**THE PROBLEM**
Reproduce only the top of the records, down to and including the line containing "With PBEsol ΔSCF on r2SCAN+rVV10".

[Dataset entries]

Calculations on an O atom (bonded to H and C, and to Zn of the surface; accepting an H bond from O, donating an H bond to O) of intact adsorbed EtOH on hydroxylated wurtzite ZnO(0001) (5.6 bridging OH/nm²) (coverage 0.92 × 10¹⁴ cm⁻²) with HSE06 ΔSCF on r2SCAN+rVV10 geometries (remark: not checked against measurements; the slab has an unscreened polarization field; at best metastable, as a reacted form is lower; a bond of the surface opens) yield a core-level O 1s binding-energy shift (relative to O bonded to H and C in gaseous EtOH) of -3.26 eV.
Calculations on a complex of substitutional zinc on the aluminum site and an oxygen-site vacancy (Zn_Al–V_O) in α-Al₂O₃ (charge -1, atom: O with 3 Al at 1.81 to 1.91 Å and 1 Zn at 2.06 Å, 2.1 Å from the defect) with PBEsol ΔSCF on r2SCAN geometries (remark: such values missed their lab check) yield an O 1s core-level shift relative to the perfect crystal of -0.98 eV.
With PBEsol ΔSCF on r2SCAN+rVV10 geometries, we obtain for an O atom (in C9H17HfN2O3; bonded to 2 O) of the adsorbed product of the step O-Hf(C5H5)(NMe2)2* + O3 → O-Hf(NMe2)2(C5H5O3)* (earlier: HfCp(NMe2)3 binds at O-H and loses NMe2 as HNMe2) on α-cristobalite SiO₂(101) surface with 4.9 single silanol groups per nm² (coverage 0.61 × 10¹⁴ cm⁻²) (remark: not checked against measurements; the product may have lower forms; less sure, as electrons probably drifted into a level that the hole pulls down) a core-level O 1s binding-energy shift (relative to O bonded to 2 O in gaseous O3) of -7.29 eV.
With HSE06 ΔSCF, we obtain for an O atom (bonded to 2 Si at 1.65 to 1.66 Å with an angle of 121°; 2.8 Å from the defect's centre; 1.0 Å into the amorphous SiO2 from the interface at the Si face (0001) of 4H-SiC) at an O dangling bond (backed by one Si) with F in place of the O (charge 0; 3.3 Å into the amorphous SiO2 from the interface at the Si face (0001) of 4H-SiC) in a stack of SiO2 on the polar faces of 4H-SiC (remark: atoms' shifts narrowly missed their lab check; one small model of the interface) a defect-induced shift in the O 1s binding energy of the same atom of -0.37 eV.
Calculations on an O atom (bonded to 2 Hf at 2.04 to 2.25 Å and 2 Ru at 2.17 to 2.21 Å; 1.7 Å into the amorphous HfO2 from the electrode's outer plane) in a stack of metal-insulator-metal structure with Ru(0001) electrodes and an amorphous HfO₂ dielectric with PBEsol ΔSCF on r2SCAN geometries (remark: atoms' shifts narrowly missed their lab check; one small model of the interface; the stack has a lower, rebuilt form; the shift's zero is unsure by a few tenths of an eV) yield an O 1s core-level shift with respect to the mean binding energy in a-HfO₂ 3–5.5 Å from the metal of 0.02 eV, an initial-state component of the O 1s BE shift (vs. mean BE 3–5.5 Å from the metal in a-HfO₂) of 0.96 eV and an O 1s binding-energy shift due to final-state effects (reference: average line in amorphous HfO₂, 3 to 5.5 Å from the metal) of -0.94 eV.
With HSE06 ΔSCF on r2SCAN geometries, we obtain for an oxygen-site vacancy (V_O) in cubic Y₂O₃ [Ia3̄, cubic] (charge +2, atom: O with 4 Y at 2.17 to 2.50 Å, 2.9 Å from the defect) (remark: such values missed their lab check) an O 1s core-level shift relative to the perfect crystal of 0.76 eV.
With r2SCAN ΔSCF, we obtain for an O atom (neighbours In at 2.16 Å (which has 6 O), In at 2.16 Å (6 O), In at 2.18 Å (5 O), In at 2.32 Å (6 O)) in amorphous InZnO_x (In/Zn = 1/3) (defect-free, melt-quenched sample 1) (remark: not checked against measurements; a learned potential made the glass) an O 1s chemical shift in binding energy, referenced to the average of all O sites in the defect-free film of -0.23 eV.
Calculations on an O atom (neighbours Ga at 1.87 Å (which has 4 O), In at 2.09 Å (6 O), In at 2.12 Å (5 O)) in amorphous InGaZnO4 of low density (4.75 g/cm³) (defect-free, quenched sample 5) with HSE06 ΔSCF on r2SCAN geometries (remark: not checked against measurements; a learned potential made the glass) yield an O 1s chemical shift in binding energy, referenced to the average of all O sites in the defect-free film of -0.43 eV.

{"compound": "Ca₂Ga₂O₅", "space_group": "Ima2, #46", "system": "selenium incorporated on the oxygen sublattice (6-fold site), 1 in 20", "method": "HSE06 hybrid DFT", "calculated maximum bandgap in the neighbourhood of the Fermi energy [eV]": 3.319, "calculated highest occupied to lowest unoccupied eigenvalue gap [eV]": 3.319}
{"compound": "Hg₃ZrS₂Cl₆", "space_group": "P2₁/c, #14", "method": "DFT (PBEsol)", "calculated maximum bandgap in the neighbourhood of the Fermi energy [eV]": 2.699, "calculated highest occupied to lowest unoccupied eigenvalue gap [eV]": 2.699}
{"compound": "Be₃CdZn₂Te₆", "space_group": "P3m1, #156", "system": "bromine incorporated on the tellurium sublattice (site 2 of 6), 1 in 24", "method": "HSE06 hybrid DFT", "remark": "doubtful", "calculated maximum bandgap in the neighbourhood of the Fermi energy [eV]": 1.177, "cell spin magnetic moment [Bohr magnetons]": 0.500, "highest spin magnetic moment among all atomic sites [Bohr magnetons]": 0.023}
{"compound": "NaBaHgSb", "space_group": "F4̄3m, #216", "method": "r2SCAN meta-GGA", "calculated maximum bandgap in the neighbourhood of the Fermi energy [eV]": 1.128, "calculated highest occupied to lowest unoccupied eigenvalue gap [eV]": 1.128}
{"compound": "MgCd₂HgTe₄", "space_group": "Pm, #6", "system": "copper incorporated on the magnesium sublattice, 1 in 4", "method": "HSE06 hybrid DFT", "calculated maximum bandgap in the neighbourhood of the Fermi energy [eV]": 1.136, "calculated highest occupied to lowest unoccupied eigenvalue gap [eV]": 0.000}
{"compound": "Ag₃TiF₇", "space_group": "R3m, #160", "system": "neutral fluorine self-interstitial, 33-atom cell", "method": "HSE06 hybrid DFT", "calculated maximum bandgap in the neighbourhood of the Fermi energy [eV]": 2.048, "cell spin magnetic moment [Bohr magnetons]": 1, "highest spin magnetic moment among all atomic sites [Bohr magnetons]": 0.237}
{"compound": "V5S8", "space_group": "C2/m", "system": "Li substituting for V (site 1 of 3), 1 in 10", "method": "HSE06 hybrid DFT", "calculated maximum bandgap in the neighbourhood of the Fermi energy [eV]": 0.755, "calculated highest occupied to lowest unoccupied eigenvalue gap [eV]": 0.755, "cell spin magnetic moment [Bohr magnetons]": 14, "highest spin magnetic moment among all atomic sites [Bohr magnetons]": 1.974}
{"compound": "K₅CuSb₂", "space_group": "R3̄m, #166", "system": "silver incorporated on the copper sublattice, 1 in 4", "method": "DSH", "calculated maximum bandgap in the neighbourhood of the Fermi energy [eV]": 1.869, "calculated highest occupied to lowest unoccupied eigenvalue gap [eV]": 1.869}
{"compound": "alpha-cristobalite BeF2", "space_group": "P41212", "system": "O substituting for F, 1 in 16", "method": "GW (G0W0 from r2SCAN)", "remark": "doubtful", "calculated maximum bandgap in the neighbourhood of the Fermi energy [eV]": 7.253}
{"compound": "Ga₃Al₄P₆As", "space_group": "Cm, #8", "method": "HSE06 hybrid DFT", "calculated maximum bandgap in the neighbourhood of the Fermi energy [eV]": 2.182, "calculated highest occupied to lowest unoccupied eigenvalue gap [eV]": 2.182}
{"compound": "InGaTe₃", "space_group": "P1, #1", "system": "neutral gallium-on-indium antisite, 30-atom cell", "method": "r2SCAN meta-GGA", "calculated maximum bandgap in the neighbourhood of the Fermi energy [eV]": 0.643, "calculated highest occupied to lowest unoccupied eigenvalue gap [eV]": 0.643}
{"compound": "alpha-PbO2-type stannic oxide", "system": "arsenic incorporated on the oxygen sublattice, 1 in 16", "method": "HSE06 hybrid DFT", "calculated maximum bandgap in the neighbourhood of the Fermi energy [eV]": 1.054, "calculated highest occupied to lowest unoccupied eigenvalue gap [eV]": 0.000, "observed": "SnO2 (Pbcn): band gap 3.74 eV (film, optical transmission)"}
{"compound": "open-framework silicon (Si24)", "system": "substitutional zinc dopant (site 1 of 3), 1 in 60", "method": "HSE06 hybrid DFT", "remark": "doubtful: the moment doesn't fit the electron count, so bands are partly filled on this k-mesh", "calculated maximum bandgap in the neighbourhood of the Fermi energy [eV]": 0.367, "calculated highest occupied to lowest unoccupied eigenvalue gap [eV]": 0.000, "cell spin magnetic moment [Bohr magnetons]": 1.5, "highest spin magnetic moment among all atomic sites [Bohr magnetons]": 0.236, "observed": "undoped Si (Cmcm): band gap 1.29 eV (powder, optical absorption edge)"}
{"compound": "AgCuF₆", "space_group": "P312, #149", "system": "neutral oxygen interstitial defect, 24-atom cell", "method": "r2SCAN meta-GGA", "calculated maximum bandgap in the neighbourhood of the Fermi energy [eV]": 0.550}
{"compound": "Ga2O3", "space_group": "Ia-3", "system": "neutral Ga vacancy (site 1 of 2), 40-atom cell", "method": "HSE06@PBE", "calculated maximum bandgap in the neighbourhood of the Fermi energy [eV]": 2.277, "calculated highest occupied to lowest unoccupied eigenvalue gap [eV]": 1.145, "cell spin magnetic moment [Bohr magnetons]": 3, "highest spin magnetic moment among all atomic sites [Bohr magnetons]": 0.367, "observed": "undoped Ga2O3 (C2/m): band gap 4.9 eV (direct)"}
{"compound": "2H-tungsten diselenide", "method": "evGW0@r2SCAN", "calculated maximum bandgap in the neighbourhood of the Fermi energy [eV]": 1.481, "calculated highest occupied to lowest unoccupied eigenvalue gap [eV]": 1.481, "observed": "band gap 1.2 eV (layer-type)"}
nickel platinum bismuth oxide NiPtBi₂O₈ (space group P2/m), Sn incorporated on the Bi sublattice, 1/4 substitution | GGA-PBEsol | mean density of states in a window of roughly ±0.4 eV centred on EF: 0.350 states/eV per atom | near-EF spin polarization: 4.41 % | total magnetization of the cell: 2.787 μB | largest local spin magnetic moment μ_spin: 0.870 μB
Pt₂Si (diplatinum silicide) (space group P31m), Ta incorporated on the Pt sublattice (11-fold site), 1/18 substitution | r²SCAN | mean density of states in a window of roughly ±0.4 eV centred on EF: 0.268 states/eV per atom
BaTeSe₂ (space group P4mm), K incorporated on the Ba sublattice, 1/8 substitution | rMS-RPBEl | mean density of states in a window of roughly ±0.4 eV centred on EF: 0.262 states/eV per atom
Ru-Ir-Co compound RuIrCo (space group I4mm), Pd incorporated on the Ru sublattice, 1/9 substitution | GGA-PBEsol | mean density of states in a window of roughly ±0.4 eV centred on EF: 1.235 states/eV per atom | near-EF spin polarization: -3.24 % | total magnetization of the cell: 9.609 μB | largest local spin magnetic moment μ_spin: 1.074 μB
Hf2NbCN2 (space group I4mm), Ta substituting for Hf (next to 4 C and 2 N), 1 in 10 | r²SCAN | mean density of states in a window of roughly ±0.4 eV centred on EF: 0.295 states/eV per atom
Sr-Mg-Rh compound SrMgRh₄ (space group F-43m), neutral O at an interstitial site, 24 atoms/cell | r²SCAN | mean density of states in a window of roughly ±0.4 eV centred on EF: 0.939 states/eV per atom
CaCu₂Bi₂O₄Se₂ (space group I4/mmm), neutral vacant Bi site, 33 atoms/cell | DFT-LDA | mean density of states in a window of roughly ±0.4 eV centred on EF: 0.722 states/eV per atom
palladium copper fluoride PdCuF₆ (space group R-3), Cd incorporated on the Cu sublattice, 1/4 substitution | BEEF-vdW | mean density of states in a window of roughly ±0.4 eV centred on EF: 0.263 states/eV per atom | near-EF spin polarization: -85.93 % | total magnetization of the cell: 3 μB | largest local spin magnetic moment μ_spin: 0.722 μB
Ca-V-Ir compound Ca₂VIr₃ (space group P6₃/mmc), Mo incorporated on the vanadium sublattice, 1/6 substitution | vdW-DF-C09 | mean density of states in a window of roughly ±0.4 eV centred on EF: 0.704 states/eV per atom
Ti-Al compound TiAl₂ (space group P6₃/mmc), Mn incorporated on the Ti sublattice, 1/12 substitution | HSE12s (remark: doubtful: the cells may be in different spin or electronic states, so their differences needn't come from the stated change) | mean density of states in a window of roughly ±0.4 eV centred on EF: 0.225 states/eV per atom
Pt-Cu-Al compound Pt₂CuAl (space group I4/mmm) | GGA-PBEsol | mean density of states in a window of roughly ±0.4 eV centred on EF: 0.257 states/eV per atom
Pt-Pd compound Pt₂Pd₁₃ (space group P-1), neutral vacant Pd site (site 6 of 7), 30 atoms/cell | HISS | mean density of states in a window of roughly ±0.4 eV centred on EF: 1.112 states/eV per atom
Sc₆Ge₂PS₃ (space group P-1), I incorporated on the S sublattice (site 2 of 2), 1/9 substitution | optPBE-vdW | mean density of states in a window of roughly ±0.4 eV centred on EF: 0.298 states/eV per atom
calcium zinc silicide CaZnSi (space group P6₃/mmc) | HSE12 | mean density of states in a window of roughly ±0.4 eV centred on EF: 0.157 states/eV per atom
SnPt₂STe₅ (space group Cm) | optB88-vdW | mean density of states in a window of roughly ±0.4 eV centred on EF: 0.311 states/eV per atom
Ca-Cu-Al compound CaCu₂Al (space group P6₃/mmc), neutral Cu antisite on the Al site, 32 atoms/cell | HISS | mean density of states in a window of roughly ±0.4 eV centred on EF: 0.351 states/eV per atom
hafnium zirconium tantalum selenide Hf₂Zr₂TaSe₁₀ (space group P-3m1) | rVV10 | mean density of states in a window of roughly ±0.4 eV centred on EF: 0.253 states/eV per atom
Sc5Hf3N8 (space group R-3m) | vdW-DF3-opt1 | mean density of states in a window of roughly ±0.4 eV centred on EF: 0.196 states/eV per atom
Nb₂VCN₂ (space group P3m1) | optB88-vdW | mean density of states in a window of roughly ±0.4 eV centred on EF: 0.444 states/eV per atom
Zn-Al compound ZnAl (space group P4/mmm), Cu incorporated on the Zn sublattice, 1/16 substitution | HSE | mean density of states in a window of roughly ±0.4 eV centred on EF: 0.270 states/eV per atom
Pt₂BiSbSe₂ (space group Pm) | DFT-LDA (remark: doubtful: the average over energy may be far from the value at the Fermi level itself, and can even change the other way) | mean density of states in a window of roughly ±0.4 eV centred on EF: 0.439 states/eV per atom
Ti-Ir-Rh compound Ti₂Ir₃Rh₃ (space group P-6m2), neutral vacant Ti site (site 1 of 2), 24 atoms/cell | HSE | mean density of states in a window of roughly ±0.4 eV centred on EF: 0.480 states/eV per atom
MoSi₇C₈ (space group I-4m2) | r²SCAN | mean density of states in a window of roughly ±0.4 eV centred on EF: 0.072 states/eV per atom | near-EF spin polarization: 52.74 % | largest local spin magnetic moment μ_spin: 1.105 μB
nickel palladium boride Ni₅Pd₃B₄ (space group Cm) | HSEsol | mean density of states in a window of roughly ±0.4 eV centred on EF: 0.291 states/eV per atom
Mg2Sc3Ni3 (space group P63/mcm), Co substituting for Ni, 1 in 12 | HSE12s | mean density of states in a window of roughly ±0.4 eV centred on EF: 0.621 states/eV per atom
Ag-Al compound Ag₇Al₃ (space group P-1), Pb incorporated on the Al sublattice (next to 12 Ag), 1/9 substitution | r²SCAN | mean density of states in a window of roughly ±0.4 eV centred on EF: 0.258 states/eV per atom
Y4SbBi3 (space group P2/c), As substituting for Bi (site 3 of 3), 1 in 12 | DFT-LDA (remark: doubtful) | mean density of states in a window of roughly ±0.4 eV centred on EF: 0.163 states/eV per atom
Ti2Ni3Si4 (space group P-3m1), Ta substituting for Ti, 1 in 8 | HSE | mean density of states in a window of roughly ±0.4 eV centred on EF: 0.278 states/eV per atom
NbCoB2 (space group Pnma), Zn substituting for Co, 1 in 8 | r²SCAN+rVV10 | mean density of states in a window of roughly ±0.4 eV centred on EF: 0.476 states/eV per atom
W-Pt compound W₃Pt₁₁ (space group Pm), neutral vacant W site (site 2 of 2), 28 atoms/cell | r²SCAN | mean density of states in a window of roughly ±0.4 eV centred on EF: 0.732 states/eV per atom
Ni-Cu-Zn compound NiCu₇Zn₄ (space group P-1), Au incorporated on the Cu sublattice (next to 7 Cu, 2 Ni and 3 Zn), 1/14 substitution | HSE | mean density of states in a window of roughly ±0.4 eV centred on EF: 0.246 states/eV per atom
Sc-Ru-Co compound Sc₂Ru₃Co (space group R-3m) | r²SCAN | mean density of states in a window of roughly ±0.4 eV centred on EF: 0.839 states/eV per atom | near-EF spin polarization: -17.93 % | largest local spin magnetic moment μ_spin: 1.462 μB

First-principles data

| Crystal | Symmetry | Case | Functional | Remark | Result |
|---|---|---|---|---|---|
| TiPdSi | Pnma | Ag replacing Pd, 1-in-8 replacement | r2SCAN | - | ΔE$_{sub}$ 1.88 eV |
| Mg$_3$ScZr$_2$ | C2/m | - | PBEsol | - | DOS within ~0.4 eV of E$_F$ 0.912 states/eV per atom |
| Hf$_3$TiBi$_2$P$_2$ | P3m1 | Ge replacing Bi (next to 6 Hf), 1-in-8 replacement | rev-vdW-DF2 | doubtful: it includes the strain energy of another functional's geometry | ΔE$_{sub}$ -0.34 eV |
| MnFe$_3$Ni$_8$ | C2 | Zn replacing Fe (next to 12 Ni), 1-in-12 replacement | PBEsol | - | DOS within ~0.4 eV of E$_F$ 0.979 states/eV per atom; spin polarisation of the electronic states near the Fermi level -35.58 %; total spin magnetic moment of the cell 61.74 μ_B; maximum local spin moment 3.130 μ_B |
| B2 iron monosilicide | - | Zn replacing Si, 1-in-16 replacement | PBEsol | doubtful: the average over energy may be far from the value at the Fermi level itself, and can even change the other way | DOS within ~0.4 eV of E$_F$ 0.277 states/eV per atom |
| LaPb | I4$_1$/amd | - | PBEsol | - | volume 30.6 A^3/atom |
| Ir$_2$CoPt | R3m | (11$\bar{2}$0) face, 6.7 Å thin film | PBEsol+DMFT | - | largest local d moment surviving at long times in the paramagnet 1.399 μ_B; maximum instantaneous local moment of a d shell 1.831 μ_B; quasiparticle mass renormalization 2.187 |
| RbLiGeF$_6$ | P312 | - | r2SCAN | doubtful | directionally averaged hole effective mass (harmonic mean) 8.226 m0 |
| sodium tin bromide | - | 2D sheet | vdW-DF3-opt1 | - | ionisation energy 6.55 eV |
| CsAlTe$_2$ | C2 | I replacing Te (4-fold site), 1-in-16 replacement | PBEsol+D3 | doubtful: it includes the strain energy of another functional's geometry | ΔE$_{sub}$ 0.18 eV |
| LiScPdGe | F$\bar{4}$3m | (110) face, 4.4 Å thin film | r2SCAN | doubtful | work function Φ 3.10 eV |
| Ba$_6$PdAg$_5$ | C2/m | neutral vacant Ag site (next to 4 Ag, 8 Ba and 2 Pd), 36-atom supercell | HSE06 | - | DOS within ~0.4 eV of E$_F$ 0.700 states/eV per atom |
| SrPb$_3$Ti$_4$O$_{12}$ | Amm2 | Ga replacing Pb (site 1 of 3), 1-in-6 replacement | PBEsol | doubtful: it relaxed to a cell whose proportions differ from the given one's by over 8% | total spin magnetic moment of the cell 1 μ_B; maximum local spin moment 0.212 μ_B |
| BaMg$_2$Au$_2$ | I4/mmm | neutral Au self-interstitial, 25-atom supercell | r2SCAN+D4 | - | DOS within ~0.4 eV of E$_F$ 0.480 states/eV per atom |
| WV$_2$O$_6$ | P4$_2$/mnm | Cl replacing O (site 1 of 2), 1-in-24 replacement | r2SCAN+rVV10 | - | DOS within ~0.4 eV of E$_F$ 0.293 states/eV per atom; spin polarisation of the electronic states near the Fermi level 95.41 %; total spin magnetic moment of the cell 17 μ_B; maximum local spin moment 1.667 μ_B |
| Y$_2$IrPd$_3$Ga$_4$ | P$\bar{4}$m2 | Pt replacing Ir, 1-in-4 replacement | r2SCAN | - | DOS within ~0.4 eV of E$_F$ 0.511 states/eV per atom |
| MnCo3Al2 | P-3m1 | Si substituting for Al (site 3 of 3), 1 in 12 | r2SCAN | - | unit cell dimension a 4.002 Å; c-axis lattice parameter 9.822 Å; average distance from the impurity site to the 8 nearest atoms 2.393 Å; atomic volume change ΔΩ/Ω$_0$ -0.538 % |
| Pd$_5$Ag$_2$Bi | C2/m | - | r2SCAN | - | unit cell dimension a 5.843 Å; lattice parameter b 5.843 Å; c-axis lattice parameter 8.300 Å |
| CsCl-type CaHg | - | (110) face, 15.8 Å thin film | WC | doubtful: it includes the strain energy of another functional's geometry | surface energy per unit area 0.65 J/m² |
| TaNbMoP3 | Cm | (010) surface, 8.2 Å film | AM05 | - | work function Φ 3.96 eV |
| Al6PAs2Sb3 | Cm | - | mBEEF | doubtful: it includes the strain energy of another functional's geometry | formation energy from the elements -0.46 eV atom⁻¹ |
| ScPb$_2$BiO$_6$ | P2$_1$/c | neutral vacant Pb site, relative to the pure elements, supercell of 40 atoms | PBEsol | - | E$_f$ 3.58 eV |
| Y$_6$AlTe$_2$ | P$\bar{6}$2m | neutral Te self-interstitial, 27-atom supercell | r2SCAN | - | DOS within ~0.4 eV of E$_F$ 0.844 states/eV per atom |
| Y$_3$N$_2$ | R$\bar{3}$m | neutral N self-interstitial, 35-atom supercell | PBEsol | - | DOS within ~0.4 eV of E$_F$ 0.522 states/eV per atom |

**EXPECTED ANSWER**
Calculations on an O atom (bonded to H and C, and to Zn of the surface; accepting an H bond from O, donating an H bond to O) of intact adsorbed EtOH on hydroxylated wurtzite ZnO(0001) (5.6 bridging OH/nm²) (coverage 0.92 × 10¹⁴ cm⁻²) with HSE06 ΔSCF on r2SCAN+rVV10 geometries (remark: not checked against measurements; the slab has an unscreened polarization field; at best metastable, as a reacted form is lower; a bond of the surface opens) yield a core-level O 1s binding-energy shift (relative to O bonded to H and C in gaseous EtOH) of -3.26 eV.
Calculations on a complex of substitutional zinc on the aluminum site and an oxygen-site vacancy (Zn_Al–V_O) in α-Al₂O₃ (charge -1, atom: O with 3 Al at 1.81 to 1.91 Å and 1 Zn at 2.06 Å, 2.1 Å from the defect) with PBEsol ΔSCF on r2SCAN geometries (remark: such values missed their lab check) yield an O 1s core-level shift relative to the perfect crystal of -0.98 eV.
With PBEsol ΔSCF on r2SCAN+rVV10 geometries, we obtain for an O atom (in C9H17HfN2O3; bonded to 2 O) of the adsorbed product of the step O-Hf(C5H5)(NMe2)2* + O3 → O-Hf(NMe2)2(C5H5O3)* (earlier: HfCp(NMe2)3 binds at O-H and loses NMe2 as HNMe2) on α-cristobalite SiO₂(101) surface with 4.9 single silanol groups per nm² (coverage 0.61 × 10¹⁴ cm⁻²) (remark: not checked against measurements; the product may have lower forms; less sure, as electrons probably drifted into a level that the hole pulls down) a core-level O 1s binding-energy shift (relative to O bonded to 2 O in gaseous O3) of -7.29 eV.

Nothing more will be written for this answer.